Regional powers assume the fore
To countries in the Indo-Pacific and particularly Southeast Asia, there appears to be two broad schools of opinion regarding US policy in the region. The first deems that the region suffered a setback during the Trump administration and a reset is more likely under the Biden presidency. The second is more cautious about placing its bets on the latter. This is primarily due to apprehensions that Biden may adopt a lukewarm approach towards China which in turn could require a more calibrated stance by littorals in the region—some of whom had become more vocal about China’s assertions over the last couple of years.
A more plausible scenario is, perhaps, one where US involvement in the region would range across a spectrum rather than taking a definitive hard or soft approach. Hence, regional actors in the Indo-Pacific would seek to, on the one hand, deepen networks with middle powers and on the other, strengthen institutional frameworks—the most vital being ASEAN. Unlike the ambivalence and reluctance which typically characterised the organisation even a couple of years ago, ASEAN over the past year has signalled its intent to maintain what it perceives as its “centrality” in the Indo-Pacific. This comes in the wake of rising involvement of extra-regional powers in ASEAN’S backyard and has been a welcome development especially for the smaller littorals who have for years been at the receiving end of an asymmetrical power equation with Beijing.
Simultaneously, middle powers like India and Australia have also assumed stronger postures with regards to the uninhibited expansion of Beijing’s tentacles across the length and breadth of the region.
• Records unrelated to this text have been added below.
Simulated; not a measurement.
{"formula": "CuGe2As3", "space_group": "Imm2", "property": "plasma frequency and Fermi velocity", "method": {"name": "r²SCAN", "program": "The DFT code and BoltzTraP2 26.3.1", "known_error": "In our tests on 28 metals, its plasma frequencies missed the measured ones by 13% in the median and were mostly too high, most of all in the magnets Fe and FeSn, at 1.7 and 2.6 times the measured."}, "notes": ["BoltzTraP2 interpolated the bands from 249 irreducible k-points. The sums over the Fermi surface are at 300 K, without spin–orbit coupling. The plasma frequency is Drude's, unscreened. All electrons are taken to have one mean free path λ, which isn't calculated. Correlations that make electrons heavier are left out."], "values": {"plasma_frequency_eV": 1.85, "rms_fermi_velocity_1e5_m_per_s": 5.87, "resistivity_times_mean_free_path_1e-16_ohm_m2": 88.1, "lowest_plasma_frequency_eV": 1.06, "highest_plasma_frequency_eV": 2.53, "resistivity_times_mean_free_path_along_best_axis_1e-16_ohm_m2": 49.0, "resistivity_times_mean_free_path_along_worst_axis_1e-16_ohm_m2": 281}, "structure": {"cell": {"a": 3.97, "b": 11.835, "c": 5.62}, "sites": [["Cu", "2a", 0, 0, 0], ["Ge", "4d", 0, 0.3362, 0.0214], ["As", "2b", 0, 0.5, 0.2801], ["As", "4d", 0, 0.1598, 0.2534]], "relaxed_in": "r²SCAN", "starting_structure": "a calculated one from the Alexandria database"}, "ground_state": {"method": "r²SCAN", "program": "dft", "energy_above_hull_meV_per_atom": 6, "magnetic_order": "none"}, "notes_on_the_results": {"notes": ["The plasma frequency is 2.53 eV along a, 1.64 along c and 1.06 along b, with a root mean square of 1.85. On their own k-mesh, these sums have 0.083 states per eV and atom at the Fermi level.", "The resistivity times λ is 49.0 × 10⁻¹⁶ Ω m² along a, 99.3 along c and 281 along b, with a harmonic mean of 88.1.", "The remaining notes are on the crystal's structure and ground state.", "The crystal lies 6 meV per atom above another structure of this formula, one from Alexandria in space group Cc."]}, "run_times": {"this_property": ["r²SCAN single point with band energies (6 atoms, 320 k-points, bands at 98 k-points): 22 s on 4 vCPUs (AMD EPYC).", "r²SCAN single point with band energies, 2 runs (6 atoms, 320 k-points): 10 s (bands at 249 k-points) and 12 s (bands at 320 k-points) on 16 vCPUs (AMD EPYC).", "BoltzTraP2, band interpolation and Boltzmann transport, 2 runs (6 atoms, 5 bands): 6 s (98 irreducible k-points) and 7 s (249 irreducible k-points) on 4 vCPUs (Intel Xeon).", "Together these used 8.2 vCPU-minutes."]}}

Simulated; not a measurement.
{"formula": "Ba2Mg12Al5", "space_group": "R-3m", "property": "electric field gradients and quadrupole couplings", "method": {"name": "r²SCAN", "program": "dft", "known_error": "In our tests on 74 crystals, 83 quadrupole couplings of various elements lay typically 10% from the measured ones, and within 25% four times in five, though small ones can be far off."}, "notes": ["The gradients are for atoms at rest. Vzz is the tensor's principal value of largest size. A coupling is the size of eQVzz/h, for the isotope's tabulated quadrupole moment Q (Stone, IAEA, INDC(NDS)-0833, 2021). A site's number counts its element's sites in the structure's order."], "caution": "Some of these results are doubtful; see the notes after them.", "structure": {"cell": {"a": 10.287, "c": 14.918}, "sites": [["Ba", "6c", 0, 0, 0.327], ["Mg", "18f", 0.2904, 0, 0], ["Mg", "18h", 0.1634, 0.8366, 0.1788], ["Al", "6c", 0, 0, 0.0911], ["Al", "9d", 0.5, 0, 0.5]], "relaxed_in": "r²SCAN", "starting_structure": "a calculated one from the Alexandria database"}, "values": {"sites": {"Ba": {"Vzz_1e21_V_per_m2": -0.27, "asymmetry": 0.0, "isotope": "137Ba", "quadrupole_coupling_size_MHz": 1.52, "highest_NQR_line_MHz": 0.76}, "Mg1": {"Vzz_1e21_V_per_m2": 0.95, "asymmetry": 0.38, "isotope": "25Mg", "quadrupole_coupling_size_MHz": 4.59, "highest_NQR_line_MHz": 1.34}, "Mg2": {"Vzz_1e21_V_per_m2": 0.63, "asymmetry": 0.57, "isotope": "25Mg", "quadrupole_coupling_size_MHz": 3.02, "highest_NQR_line_MHz": 0.857}, "Al1": {"Vzz_1e21_V_per_m2": -1.34, "asymmetry": 0.0, "Vzz_axis": "along c (towards a neighbouring Al)", "isotope": "27Al", "quadrupole_coupling_size_MHz": 4.75, "highest_NQR_line_MHz": 1.42}, "Al2": {"Vzz_1e21_V_per_m2": 1.55, "asymmetry": 0.42, "Vzz_axis": "towards a neighbouring Al", "isotope": "27Al", "quadrupole_coupling_size_MHz": 5.49, "highest_NQR_line_MHz": 1.59}}}, "ground_state": {"method": "r²SCAN", "program": "dft", "energy_above_hull_meV_per_atom": 35, "magnetic_order": "none"}, "notes_on_the_results": {"notes": ["By Löwdin's projections, Al1's p orbital along the axis of Vzz holds 0.86 electrons, and the two across it 0.94 each on average; Al2's p orbital along the axis of Vzz holds 0.84 electrons, and the two across it 1.16 each on average. These counts move charge from anions to cations, so they compare only between sites with like neighbours, and to about 0.03 electron. In our tests such counts followed large changes of a gradient, but not always those of about 10%.", "At Ba, Mg1 and Mg2, a coarser mesh of k-points may change the gradient by up to a quarter, or by 0.04 × 10²¹ V/m² where it is small."]}, "run_times": {"this_property": ["r²SCAN single point with electric field gradients, 2 runs (19 atoms): 9 s (200 k-points) and 14 s (500 k-points) on 16 vCPUs (AMD EPYC).", "r²SCAN single point (19 atoms, 200 k-points): 13 s on 16 vCPUs (AMD EPYC).", "Together these used 9.6 vCPU-minutes."]}}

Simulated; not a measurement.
{"formula": "Lu2PuO6", "space_group": "Immm", "property": "magnetic ground state among collinear orders", "method": {"name": "r²SCAN+U (U = 1 eV on Pu)", "program": "dft", "known_error": "Our tests don't give its error for the magnetic order of a compound of Np or Pu, and it can choose the wrong order, or give one to a crystal that really has none."}, "notes": ["The moments are spins alone, and a site's is that within a sphere whose radius is about 0.4 of its atom's shortest bond.", "A label such as O1 counts that element's sites, in the structure's order.", "The values with spin–orbit coupling rest on a further run, with no atom moved and the spins started along c. All the others leave it out. A small change in an actinide's spin doesn't show that the coupling matters little.", "The moments on plutonium are the spins alone, without the orbital moment, which opposes the spin and is usually as large or larger. The real moments on plutonium, and their order, may be quite different, or they may vanish.", "With spin–orbit coupling a gap in r²SCAN+U is usually too narrow, so it needn't be nearer the real one than the gap without."], "caution": "Some of these results are doubtful; see the notes after them.", "structure": {"cell": {"a": 3.818, "b": 5.253, "c": 10.784}, "sites": [["Lu", "4i", 0, 0, 0.3354], ["Pu", "2a", 0, 0, 0], ["O", "4h", 0, 0.2639, 0.5], ["O", "8l", 0, 0.2449, 0.1586]], "relaxed_in": "r²SCAN+U (U = 1 eV on Pu)", "starting_structure": "a guess, made by putting other elements into a structure that a learned potential had relaxed, and scaling its cell"}, "values": {"magnetic_order": "antiferromagnetic", "kind_of_order_is_decided_in_this_method": true, "net_moment_μB_per_formula_unit": 0.0, "site_moments_μB": {"Pu": [2.34, -2.34], "O1": [0.05, -0.05], "O2": [0.12, -0.12]}, "with_spin_orbit": {"sizes_of_spin_moments_μB": {"Pu": 2.14}}, "without_it_on_the_same_k_points": {"sizes_of_spin_moments_μB": {"Pu": 2.34}}, "list_of_orders": [{"order": "the ground state's order (spins opposed in none of the Pu–Pu pairs at 3.82 Å, all at 5.25 Å and half at 6.29 Å)", "energy_meV_per_magnetic_atom": -1.7}, {"order": "spins opposed in none of the Pu–Pu pairs at 3.82 Å, half at 5.25 Å and 1/4 at 6.29 Å", "energy_meV_per_magnetic_atom": -0.8}, {"order": "parallel spins", "energy_meV_per_magnetic_atom": 0}, {"order": "spins opposed in none of the Pu–Pu pairs at 3.82 Å, none at 5.25 Å and all at 6.29 Å", "energy_meV_per_magnetic_atom": 0.6}, {"order": "spins opposed in all of the Pu–Pu pairs at 3.82 Å, all at 5.25 Å and half at 6.29 Å", "energy_meV_per_magnetic_atom": 13.7}]}, "ground_state": {"method": "r²SCAN+U", "program": "dft", "energy_above_hull_meV_per_atom": 63}, "notes_on_the_results": {"notes": ["By their coarse meshes of k-points, the list's energies can be several meV off.", "Spins are parallel out to 3.82 Å, and opposed in all of the Pu–Pu pairs at 5.25 Å and in half at 6.29 Å. The spins form alternating (011) layers, 4.7 Å apart.", "This is the lowest state found from eight collinear starts. The list's distances and energies, per Pu, are from rougher runs with fewer k-points, on the structure relaxed from parallel spins. With the full k-points, and relaxed only where that promised a gain, this state lies 1.7 meV per Pu below parallel spins. Relaxing this order promised next to no gain, so its structure is the one to which the parallel start relaxed. The list leaves out further states, from +7.4 up.", "The electrons with a U may settle in several states, and this is the lowest that a search found in this cell."]}}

Together with Tokyo, New Delhi and Canberra appear to be well-positioned to root for a stable and secure Indo-Pacific, and thereby offer the smaller countries a viable alternative to a security partnership with the US.
President Trump helped bolster the strategic climate in this region to the extent that while Biden may seek to balance with China, he will not be able to do so in all domains. For instance, owing to Trump’s record with Freedom of Navigations operations, Beijing’s assertions in the South China Sea will demand an unequivocal response from the US. Moreover, over the past few years, regional actors have also banded together to conduct their own drills in the Strait of Malacca and the surrounding waters.
Furthermore, the fact that there have been attempts towards ‘Quad-Plus’ engagements with South Korea, Vietnam, New Zealand, Philippines, Singapore, etc, is testament to the growing security, and more importantly, intra-region interactions. Meanwhile, the varying degrees of setback for democracy and human rights which took place in countries like Thailand, Myanmar and the Philippines over the past few years would likely invite Biden’s prime attention. Not to mention, his heightened focus on non-traditional security issues such as health and climate action.
With respect to economic alliances, the US is widely believed to have disrupted the economic balance of the Indo-Pacific. The zero-sum terms of the US-China trade standoff has significantly complicated regional dynamics, especially since China is the principal commercial partner to most countries in Southeast Asia. Indeed, the finalisation of the The Regional Comprehensive Economic Partnership (RCEP) is a step towards the reduction of trade costs and a means for pooling regional strength in agriculture, manufacturing, and technology. While China views the RCEP as a counterweight to Washington’s economic presence by offering a Chinese model and a Chinese solution, Beijing’s weight will not become overwhelming if ASEAN maintains a prominent role alongside Japan and Australia under RCEP. A renegotiation of the Comprehensive and Progressive Agreement for Trans-Pacific Partnership (CPTPP) to include Washington could also be on the cards particularly if Biden seeks to regain a degree of foothold in the region’s economic integration. However, that will prove to be difficult at best.
Going forward, while the US’ rhetoric could increase, owing to Biden’s focus on non-traditional threats and human rights issues, regional powers will assume prominence on security and economic matters. Hence, the Indo-Pacific is set to become a region that is perhaps finally coming into its own and will witness greater intra-region collaboration.